I’d like to take something back that I said a few weeks ago on this blog. I know-shocking isn’t it? I don’t believe Alan Bradley’s Flavia de Luce Mysteries are a good example of a ‘cozy mystery’. They’re also no Jo Nesbo thriller, but I don’t think they quite fit into the cozy mystery definition.
Nonetheless, I am a HUGE fan of this series, and I guarantee that anyone who enjoys reading the mystery genre (and all of its sub-genres) will like these books. In fact, I’m surprised I’ve had this blog for this long (about 8ish months) and have never had the pleasure of reviewing an Alan Bradley book for my readers. Well-the day has finally come! Time to dig in.
The Dead in their Vaulted Arches is the sixth title in the Flavia series, and just like the others, it was a true pleasure to read. What makes these books so popular and so good is the protagonist Flavia de Luce. She is the very definition of precocious, but her inner thoughts and turmoil are so adult-like that she can appeal to people of all ages. She is incredibly smart, resents her older sisters and has a charming vocabulary that makes me smile to myself as I read her books. She solves the mysteries as they occur, typically using the power of chemistry and undying curiosity to do this. In general, she has saucy responses to people that get in her way, but can prove unbeatably loyal when necessary. And as I’ve said before on this blog, a strong detective is what makes or breaks a mystery series, and she is the perfect example of this.

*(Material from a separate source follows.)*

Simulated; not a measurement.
{"formula": "Sc3In3ZrSe8", "space_group": "R-3m", "property": "point defect", "of": {"defect": "Sc vacancy"}, "method": {"name": "HSE06 supercell at one k-point, with the atoms held where r²SCAN+rVV10 left them after a search in PBEsol, and corrected for its size", "program": "VASP 6.6.1, with our DFT code for the band gap and the permittivities, and pydefect 0.10.1 for the correction", "known_error": "This sort of defect wasn't checked systematically, but donors' levels deeper than 0.1 eV were 0.3 eV from measured ones on average, and anion vacancies' 0.5 eV; those tests had no host whose gap r²SCAN closes."}, "notes": ["Charges from +1 to −3 were calculated, in a supercell of 60 atoms whose images lie 11.7 Å apart. There, at one mean-value k-point, away from Γ, VASP relaxed 26 defect structures with PBEsol, and then, with r²SCAN+rVV10, the best at each charge that the defect held. A relaxation stops, often at its first step in the second functional, once it is predicted to gain under 4 meV more in the first or 8 meV in the second, and that gain is counted. One that runs out of steps may have up to 50 meV left. The size correction (after Kumagai and Oba) uses a static permittivity of 26 to 39 by axis, from our DFT code's perturbation theory with r²SCAN. That functional gives this crystal next to no gap, so the permittivity is a rough one, from a coarse k-mesh that avoids the points of high symmetry, and with the response to a field in HSE06.", "At a charge of −1 or above, the vacancy's holes can bond the anions around it in many ways. So further starting structures brought those anions together, or moved one towards the empty site. The most promising new structures, if any, were also relaxed in r²SCAN+rVV10, and count where it finds them clearly lower. A still lower one isn't ruled out.", "A shallow level's depth isn't the hybrid's own, since the model takes its mass and permittivity from the study in r²SCAN."], "caution": "Some of these results are doubtful; see the notes after them.", "values": {"host_band_gap_eV": 0.29, "stable_charges": [0, -1, -2, -3], "further_charges_may_be_stable": true, "transition_levels": [{"charges": "0/-1", "above_valence_band_eV": 0.0, "below_conduction_band_eV": 0.29, "kind": "shallow acceptor"}, {"charges": "-1/-2", "above_valence_band_eV": 0.01, "below_conduction_band_eV": 0.28, "kind": "shallow acceptor"}, {"charges": "-2/-3", "above_valence_band_eV": 0.03, "below_conduction_band_eV": 0.26, "kind": "shallow acceptor"}]}, "structure": {"cell": {"a": 7.719, "c": 22.773}, "sites": [["Sc", "9d", 0.5, 0, 0.5], ["In", "9e", 0.5, 0, 0], ["Zr", "3b", 0, 0, 0.5], ["Se", "6c", 0, 0, 0.2335], ["Se", "18h", 0.1662, 0.8338, 0.568]], "relaxed_in": "r²SCAN+rVV10", "starting_structure": "a calculated one from the Alexandria database"}, "ground_state": {"method": "r²SCAN+rVV10", "program": "our DFT code", "energy_above_hull_meV_per_atom": 26, "magnetic_order": "none"}, "notes_on_the_results": {"notes": ["VASP then ran HSE06 on two of the defect's structures and on the perfect cell, with the atoms held. Those are the states that were stable in r²SCAN or might become so, and the hybrid hasn't tested any other charge. The valence-band top is the perfect cell's highest level, moved by r²SCAN's step from its k-point to the true top, and the gap of 0.3 eV is HSE06's by our DFT code.", "As the Fermi level rises through the gap, the defect's charge goes from 0 to −1, then −2, then −3. (0/−1) is shallow: no deeper state of its hole was found, and a hydrogen-like model with a calculated band mass of 0.22 free-electron masses binds it by under 0.01 eV. (−1/−2) is shallow: no deeper state of its hole was found, and a hydrogen-like model with a calculated band mass of 0.22 free-electron masses binds it by roughly 0.014 eV. (−2/−3) is shallow: no deeper state of its hole was found, and a hydrogen-like model with a calculated band mass of 0.22 free-electron masses binds it by roughly 0.031 eV. No positive state was found to be stable in the gap.", "Counting from the valence-band top, the study from r²SCAN+rVV10's energies, in the same gap, has (0/−1) shallow, under 0.01 eV from the valence-band top by a hydrogen-like model; (−1/−2) shallow, about 0.014 eV from the valence-band top by a hydrogen-like model; (−2/−3) shallow, about 0.031 eV from the valence-band top by a hydrogen-like model.", "At a charge of −3, its 6 nearest Se (at first 2.71 Å away) move about 0.05 Å outwards.", "With so narrow a gap in r²SCAN the bands are far from parabolic, so the band mass is rough, and so is a shallow level's depth.", "The study in r²SCAN has these doubts, which the hybrid hasn't tested. With the Fermi level at the valence-band top, In on Sc's site and a distant vacancy of In together cost 0.5 eV less, so there this vacancy may turn into such a pair.", "In r²SCAN+rVV10 the crystal's bands meet or nearly do, so its step to the valence-band top is rough.", "The remaining notes are on the crystal's structure and ground state.", "The ground state's bands, in r²SCAN+rVV10, touch or overlap only slightly, and that functional can close a real gap."]}, "run_times": {"this_property": ["Our DFT code, r²SCAN single point, 2 runs (15 atoms): 10 s (25 k-points) and 17 s (100 k-points) on 4 vCPUs (AMD EPYC).", "Our DFT code, r²SCAN single point (15 atoms, 245 k-points): 9 s on 16 vCPUs (AMD EPYC).", "Our DFT code, r²SCAN single point with band energies, 2 runs (15 atoms, 4×4×4 k-mesh): 11 s (bands at 51 k-points) and 30 s (bands at 249 k-points) on 16 vCPUs (AMD EPYC).", "Our DFT code, r²SCAN single point with band energies, 2 runs (15 atoms, 4×4×4 k-mesh): 16 s (bands at 7 k-points) and 23 s (bands at 17 k-points) on 4 vCPUs (AMD EPYC).", "Our DFT code, HSE06 single point with band energies, 2 runs (15 atoms, 50 k-points): 2.0 min (bands at 1 k-point) and 4.1 min (bands at 3 k-points) on 16 vCPUs.", "Our DFT code, r²SCAN single point with band energies (15 atoms, 4×4×4 k-mesh, bands at 4 k-points): 20 s on 4 vCPUs (Intel Xeon).", "Our DFT code, r²SCAN DFPT permittivity and Born charges with their ground state (15 atoms, 25 k-points): 6.4 min on 16 vCPUs (Intel Xeon).", "Our DFT code, HSE06 DFPT permittivity and Born charges with their ground state (15 atoms, 25 k-points): 63 min on 32 vCPUs (Intel Xeon).", "Our DFT code, r²SCAN DFPT Γ-point phonons with their ground state (15 atoms, 25 k-points): 32 min on 16 vCPUs (Intel Xeon).", "pydefect, finite-size charge corrections, 31 runs: 2 to 3 s each on 4 vCPUs, summing to 73 s.", "Its runs, timed or not, include those on the perfect crystal, and the semilocal search for the defect's structures."]}}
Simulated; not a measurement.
{"formula": "Ba2P2Se6", "space_group": "P2_1/c", "property": "large polarons", "method": {"name": "r²SCAN+rVV10, by Fröhlich's model and Feynman's solution of it, from the band masses, the Born charges and the vibrations at Γ, with the response to a field in r²SCAN", "program": "dft", "known_error": "In our tests on six simple semiconductors and halides, the electrons' coupling lay within 20% of the value that follows from measurements in five (listed by Devreese, arXiv:cond-mat/0004497) and was half of it in CuCl (whose measured phonon we took from memory), and holes, edges of d or f bands and compounds of Pb, Bi or Po weren't tested."}, "notes": ["Spin–orbit coupling is left out. Where an edge is made of the levels of Se, other than s levels, it can change that carrier's mass severalfold, and the other values change with the mass.", "Masses are in electron masses, at the polar phonons' energy from each band edge, and α is the Fröhlich coupling. The model leaves out short-range forces, which can trap a carrier whatever its α.", "Here k is in the reciprocal vectors of the cell that is given.", "The remaining notes are on the crystal's structure and ground state.", "The gap in r²SCAN+rVV10 is typically 20 to 30% too narrow, by our tests."], "caution": "The crystal's structure or ground state is in some doubt; see the notes after the results.", "structure": {"cell": {"a": 7.045, "b": 7.857, "c": 12.437, "beta": 123.68}, "sites": [["Ba", "4e", 0.2099, 0.0921, 0.2499], ["P", "4e", 0.1049, 0.6117, 0.0598], ["Se", "4e", 0.1455, 0.2022, 0.9633], ["Se", "4e", 0.2839, 0.7063, 0.9734], ["Se", "4e", 0.3257, 0.5175, 0.2571]], "relaxed_in": "r²SCAN+rVV10", "starting_structure": "a measured one from the Crystallography Open Database"}, "values": {"electron_frohlich_coupling": 1.95, "electron_polaron_binding_meV": 33, "electron_polaron_mass_m_e": 1.3, "hole_frohlich_coupling": null, "hole_polaron_binding_meV": null, "hole_polaron_mass_m_e": null, "mean_longitudinal_polar_phonon_meV": 17}, "ground_state": {"method": "r²SCAN+rVV10", "program": "dft", "energy_above_hull_meV_per_atom": 0, "magnetic_order": "none"}, "notes_on_the_results": {"notes": ["ε∞ is 5.68 and ε₀ is 9.38, and 1/ε∞ − 1/ε₀, as a mean over directions, is 0.0694. The longitudinal polar modes that screen most lie between 12 and 38 meV. One mean stands for them only roughly.", "Electrons, at a point near k = (0.15, 0.34, −0.54): the conductivity mass is 0.89, and α uses ⟨√m⟩² = 0.91. Summed over the polar modes, α is 1.95, and with a mean phonon of 17 meV the length √(ħ/2mω) is 15.8 Å. The polaron is bound by 33.5 meV, and its mass is 1.3. Another valley at the zone-boundary point k = (0.5, 0, 0), 0.08 eV further from the gap, is left out.", "Holes, at the zone-boundary point k = (0.5, 0, 0): the conductivity mass is 1.1, and α uses ⟨√m⟩² = 1.5. Summed over the polar modes, α is 2.49, and with a mean phonon of 17 meV the length √(ħ/2mω) is 12.5 Å. The polaron is bound by 42.7 meV, and its mass is 2.3. With the band's anisotropy, the coupling is taken to add to the polaron's mass as α = 3.38 would in a round band. By direction and band, the masses run from about 0.59 to 12 or more, so one mass stands for them only roughly. None of these numbers for the holes counts as a value, since in r²SCAN+rVV10 another valley at the zone-boundary point k = (0.5, 0.5, −0.5), or a flat stretch of the band, lies within 0.05 eV of their edge, and the model leaves that out.", "The remaining notes are on the crystal's structure and ground state.", "Learned potentials relaxed some other structures of this formula and put them higher, and DFT didn't calculate them, so one may still be lower."]}, "run_times": {"this_property": ["r²SCAN+rVV10 finite-difference Γ-point phonons with their ground state (20 atoms, 36 k-points): 7.5 min on 16 vCPUs (AMD EPYC).", "r²SCAN DFPT permittivity and Born charges with their ground state (20 atoms, 36 k-points, further k-points of its own for the field's response): 67 s on 16 vCPUs (AMD EPYC).", "r²SCAN+rVV10 single point with band energies, 7 runs (20 atoms, 24 k-points): from 9 s (bands at 5 k-points) to 69 s (bands at 392 k-points) on 16 vCPUs (AMD EPYC), summing to 2.5 min.", "Together these used 3.0 vCPU-hours."]}}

The more books of his that I read, the more respect I gain for Alan Bradley as a writer. At first glance, these books do seem very simple, but as you read further, a darker, more complicated back story begins to emerge, and each book seems to further develop this story that weaves in and out of the main plot lines. The fifth book ended on a whopping cliffhanger, which I must admit I totally forgot about until I picked up this sixth book almost a year later.
As I said earlier, the further along I get in this series, the more I realize that these aren’t your typical cozy mysteries. Not all the victims in these books ‘have it coming’, and some pretty gruesome things happen that are described to the reader in great detail. Not a lot of gore, but more than your typical Murder She Wrote episode, so I think stripping the label of ‘cozy mystery’ from this series is appropriate. However, I hope that by analyzing these books more closely, I will encourage rather than frighten off perspective readers because I really do think Flavia deserves as many fans as possible.